Like the time an attorney in Marathon, Texas, population 455, had them to her home for dinner, or the time they signed a visitor book at a shop in Big Cane, La., and saw signatures from Norwegian cyclists who had completed the same trip.
McMurdie, 65, of Takoma Park, and McMullen took the trip with three friends McMullen met in the Peace Corps in the 1960s while stationed in the Philippines. In a small, ragged town in California the group happened across a Philippines-style restaurant. The restaurant owners reminded them of the Filipinos they helped in the Peace Corps more than 40 years ago.
"We said, Jesus, the Peace Corps should be here!'" McMullen said, recalling rural, undeveloped towns along the Florida panhandle.
Most nights they stayed in motels but some nights, depending on where they ended up, they would camp out in places such as the front lawn of a historical society building in Louisiana and at a community center in Texas.
The route, which McMullen found in a popular cycling magazine, took them across the southeast and southwest United States, through poor agricultural communities and barren desert towns along the Mexican border.
On a rotating schedule, four of the men would bike between 50 and 75 miles per day, while the fifth would drive a large van they bought to carry luggage and take them home. The van still sits outside McMullen's house, the odor of sweat still evident. The only amenity, a cardboard box of travel guides and books they call their "library," was still sitting near the front seat.
The trip was about 3,100 miles with each cyclist pedaling about 2,500 miles. The group completed the trip April 27 with a dip in the Pacific Ocean.
McMurdie and McMullen, friends of more than 30 years, trained all winter, cycling about 120 miles a week, often along Beach Drive in Silver Spring.
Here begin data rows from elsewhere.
Simulation summary

formula, symmetry, system, theory, substitutional energy [eV]
BiScO₃, "R3c, #161", "substitutional Pb on the Sc site (Pb(Sc)), 1 out of 6", r2SCAN meta-GGA, 7.98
Computed values

BiSbSTe2 [P1, #1], neutral vacancy on the Sb sublattice (next to 1 S and 5 Te), 30-atom cell; PBE+D3(BJ); mean outward NN displacement Δr around the defect: -0.022 angstrom; maximum displacement of a host atom from its unrelaxed position: 0.514 angstrom
KHgSb [P6_3/mmc, #194], neutral vacancy on the K sublattice, 24-atom cell; PBEsol; mean outward NN displacement Δr around the defect: -0.028 angstrom; maximum displacement of a host atom from its unrelaxed position: 0.088 angstrom
RhIr3O8 [Cmmm, #65], neutral antisite Rh on the Ir sublattice (site 2 of 2), 24-atom cell; LDA; mean outward NN displacement Δr around the defect: 0.007 angstrom; maximum displacement of a host atom from its unrelaxed position: 0.011 angstrom
Ti2WMoAl12 [I4/mmm, #139], neutral antisite Mo on the Ti sublattice, 32-atom cell; PBEsol; mean outward NN displacement Δr around the defect: 0.003 angstrom; maximum displacement of a host atom from its unrelaxed position: 0.043 angstrom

Simulation summary

Task: estimate the scalar-relativistic Hartree-Fock result for an isolated system of one neutral rhenium atom and one neutral mercury atom (lowest electronic state found, head-on collision, by centre-of-mass energy) (remark: not checked against measurements; lacks spin-orbit coupling, which matters here).
Answer: distance of closest approach (at 1 eV) 2.656 Å, distance of closest approach (at 3 eV) 2.279 Å, distance of closest approach (at 10 eV) 1.916 Å, distance of closest approach (at 30 eV) 1.613 Å and distance of closest approach (at 100 eV) 1.282 Å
Calculated properties

## WTe₂(001)/cubic CdSe(110) stack
r2SCAN+rVV10 with HSE06 band edges results
remark: this method failed a lab check: a barrier's change between two metals on one substrate
E_c − E_F at the interface: 0.113 eV
E_F − E_v at the interface: 1.28 eV

## Sr(0001)/BaWO₄(101) stack
r2SCAN+rVV10 results
shortest interfacial contact distance: 2.39 Å
interface dipole potential step ΔV: 1.65 eV

## KGa₃(112)/Sr₂TiO₄(001) stack
r2SCAN+rVV10 results
work of separation: 0.608 J m-2
shortest interfacial contact distance: 1.85 Å
interface dipole potential step ΔV: 1.82 eV

## BaPdS₂(010)/GaAs(110) heterointerface
r2SCAN+rVV10 with HSE06 band edges results
valence-band offset (BaPdS₂ minus GaAs): -0.883 eV
conduction-band offset (BaPdS₂ minus GaAs): -0.986 eV

## F-43m ScPdSb(110) on I41/amd YPO4(100)
r2SCAN+rVV10 with HSE06 band edges results
valence-band offset (ScPdSb minus YPO₄): 5.02 eV
conduction-band offset (ScPdSb minus YPO₄): -2.45 eV

## CoSi₂(110)/TaRuSb(110) stack
r2SCAN+rVV10 with HSE06 band edges results
remark: this method failed a lab check: a barrier's change between two metals on one substrate
E_c − E_F at the interface: 0.489 eV
E_F − E_v at the interface: 0.758 eV

## amorphous SiO₂/HfO₂ with a mixed-oxide dipole layer (50% In, 50% Zr)
DFT-r2SCAN results
remark: a learned potential made the glass
ΔV_th: -0.121 V
increase in total thickness (Δd): 2.54 Å
formation energy per cation from the crystalline oxide: 0.472 eV

## Mg₃P₂(110)/ZnSe(110) stack
r2SCAN+rVV10 results
work of separation: 0.612 J m-2
shortest interfacial contact distance: 2.32 Å
interface dipole potential step ΔV: -0.592 eV

## β-(AlₓIn₁₋ₓ)₂O₃ (x = 0.75)/β-AlₓIn₁₋ₓGaO₃ (x = 0.75), strained to β-Ga₂O₃ (010)
a dielectric-dependent hybrid with spin–orbit coupling results
remark: this method failed a lab check: barrier for holes
valence-band offset (β-Al₁.₅In₀.₅O₃ minus β-Al₀.₇₅In₀.₂₅GaO₃): -0.262 eV

## rock-salt NbN(100)/LaTaO₄(001) stack
r2SCAN+rVV10 results
remark: this method failed a lab check: work of separation
work of separation: 1.11 J m-2

## Fm-3m Al(100) on Fm-3m VN(100), fit 2
r2SCAN+rVV10 results
work of separation: 1.40 J m-2
shortest interfacial contact distance: 2.01 Å
work function of Al minus that of VN: 0.775 eV

## In(110)/HfO₂(010) [Pbca] stack, lattice match 2
r2SCAN+rVV10 results
remark: this method failed a lab check: work of separation
work of separation: 0.758 J m-2

## I41/amd Mo2N(101) on Pnna BiTaO4(010)
r2SCAN+rVV10 results
shortest interfacial contact distance: 1.83 Å
interface dipole potential step ΔV: 0.465 eV

## KLaS₂(101̄4)/SrTiO₃(100) stack
r2SCAN+rVV10 results
work of separation: 0.804 J m-2
shortest interfacial contact distance: 2.43 Å
interface dipole potential step ΔV: -0.350 eV

## R-3m PtCoO2(11-20) on P42/mnm MgSb2O6(100)
r2SCAN+rVV10 results
remark: this method failed a lab check: work of separation
work of separation: 1.37 J m-2

## In(101) bonded to corundum-structured Al₂O₃(112̄0)
r2SCAN+rVV10 with HSE06 band edges results
E_c − E_F at the interface: 2.93 eV

## Ir₃Si(001)/Cu(100) stack
r2SCAN+rVV10 results
work of separation: 4.71 J m-2
shortest interfacial contact distance: 2.51 Å
work function of Ir₃Si minus that of Cu: 0.872 eV

## monoclinic Zn₂Sn₂Sb₃N(0 0 1) slab (C2, No. 5)
DFT-r2SCAN results
surface energy σ: 0.37 J m-2

## Al₄C₃(0001)/CaO(100) heterointerface
r2SCAN+rVV10 with HSE06 band edges results
valence-band offset (Al₄C₃ minus CaO): 1.91 eV
conduction-band offset (Al₄C₃ minus CaO): -1.26 eV

## Co₂FeGa(111)/GaGeTe(0001) stack
r2SCAN+rVV10 with HSE06 band edges results
remark: this method failed a lab check: a barrier's change between two metals on one substrate
E_c − E_F at the interface: 0.253 eV
E_F − E_v at the interface: 0.551 eV

## Ni₃Ge(110)/K₂SnCl₆(110) stack
r2SCAN+rVV10 results
shortest interfacial contact distance: 2.22 Å
interface dipole potential step ΔV: -0.0812 eV

## Re₃Zr on a-HfO₂
DFT-r2SCAN results
remark: a learned potential made the glass; this method failed a lab check: effective work function on HfO₂
effective gate work function φ_m,eff: 3.72 eV

## Hf₂N₂S(011̄1)/rhombohedral Al₂O₃(011̄2) heterointerface
r2SCAN+rVV10 with HSE06 band edges results
valence-band offset (Hf₂N₂S minus Al₂O₃): 2.65 eV
conduction-band offset (Hf₂N₂S minus Al₂O₃): -3.80 eV

## Mg₂Si(111)/MgB₄(100) heterointerface
r2SCAN+rVV10 with HSE06 band edges results
valence-band offset (Mg₂Si minus MgB₄): -0.598 eV
conduction-band offset (Mg₂Si minus MgB₄): -0.734 eV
Computed values

* Na2BaSi2O6 (space group P21): GW (G₀W₀@r2SCAN) calculated Eg (direct) 7.50 eV, Z_VBM 0.80, QP weight at the CBM 0.87, calculated energy gap including spin-orbit interaction 7.50 eV, calculated lowest direct bandgap including spin-orbit interaction 7.50 eV
* BaRh2Zn2 (space group I4/mmm): r²SCAN ħω_p (intraband, unscreened) 3.57 eV, lowest principal unscreened plasma frequency 3.04 eV, ħω of the lowest plasmon 10.33 eV, solar energy absorption of an opaque layer 47 %, luminous transmittance T_lum for a 10 nm thin film 29 %, width of the photon-energy range with hyperbolic dispersion 0.00 eV
* Na2MnCr2Se6 (space group C2/m, No. 12): r²SCAN density of states effective mass for electrons 1.6 m_0, conduction band effective density of states Nc at 300 K 4.9e+19 cm^-3, separation between the lowest conduction band and the next one of the same spin 0.27 eV, energy of the opposite-spin conduction band minimum above the CBM 0.90 eV, hole effective mass mp* 1.7 m_0, valence-band density-of-states effective mass 2.2 m_0
* Na3MnCl6 (space group P21/c): r2SCAN+U depth of the opposite-spin VBM below the overall VBM 0.51 eV, absolute difference between majority- and minority-spin CBM energies 2.61 eV
* C10H10CuN2O4 (space group P-1, No. 2): r2SCAN+rVV10 magnetization M 0.00 μB/atom
* Dy2MoO6 (dysprosium oxymolybdate) (space group C2/c, No. 15): HSE06 (remark: 4f levels left out) calculated VBM–CBM gap 3.35 eV
* KEuP4O12 (space group P21, No. 4): r²SCAN calculated VBM–CBM gap 0.66 eV
* YMn2O5 (space group Pbam): r2SCAN+U G 90.3 GPa, modulus of elasticity 231 GPa, ν 0.28, calculated density 5.28 g/cm^3, hydrostatic bulk modulus 169 GPa, universal elastic anisotropy index 0.36
* Mg8RhGa2 (space group C2/m, No. 12): r²SCAN G 30.5 GPa, modulus of elasticity 76.7 GPa, ν 0.26, calculated density 3.40 g/cm^3, hydrostatic bulk modulus 52.8 GPa, universal elastic anisotropy index 0.81
* Ni2Zn3 (space group R-3m): r²SCAN width of the photon-energy range with hyperbolic dispersion 0.00 eV, mean ε2 over 800–2500 nm (interband only, no Drude term) 36
* BaYInBr6 (space group P-31c, No. 163): r2SCAN+rVV10 barium electric field gradient (Vzz) 5.32 ×10²¹ V/m², Ba quadrupolar asymmetry parameter ηQ 0.00, absolute value of the nuclear quadrupole coupling constant of barium 30.4 MHz, max. NQR freq. (Ba) 15.2 MHz, yttrium electric field gradient (Vzz) 0.45 ×10²¹ V/m², Y quadrupolar asymmetry parameter ηQ 0.00
* Ca2YAg2 (space group P4/mbm): r²SCAN luminous transmittance T_lum for a 10 nm thin film 37 %, width of the photon-energy range with hyperbolic dispersion 0.00 eV, mean ε2 over 800–2500 nm (interband only, no Drude term) 41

{"formula": "BiSbO₃", "sg": "No. 9", "xc": "r2SCAN+rVV10", "total magnetic moment per atom [μ_B/atom]": 0.0}
{"formula": "K₂AlF₅", "sg": "No. 123", "xc": "r2SCAN+rVV10", "computed direct band gap [eV]": 7.41}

"I thought he was nuts," said McMurdie's wife, Ellen, of Art's decision to go on the trip.
Their wives followed their progress on GoogleEarth, getting an up-close glimpse of their travels in real time thanks to a Global Positioning System McMullen wore on his arm. McMullen's wife, Betty Scott, liked keeping tabs on her husband but enjoyed the two months of freedom as well.
"I sort of equated it to when you go away to college," Scott joked. "It was very liberating in some respects but I was happy to see him home safe and sound."
McMurdie, a less avid cyclist than McMullen, did worry he wouldn't make it, but once the group neared the California border, theirspirits definitely improved.
"The tone changed in Arizona when we realized we were going to make it; the energy really went up," said McMurdie, a former historic preservationist and photographer.
Appreciation of the physical accomplishment of the trip may have come late for the men – preceded by photographs of different towns and beautiful scenery, the most recent photograph on the trip's Web site shows the men flexing with their shirts off – but it wasn't totally lost.
Even for active seniors, there was pride in feeling young again — just not too young.
"[At the beginning of the trip] we said, Hey let's see if we can get the body of a teenager.' It doesn't quite work out like that," he said.
"We ended up just getting good bodies for 65-year-olds," McMurdie interjected with a laugh.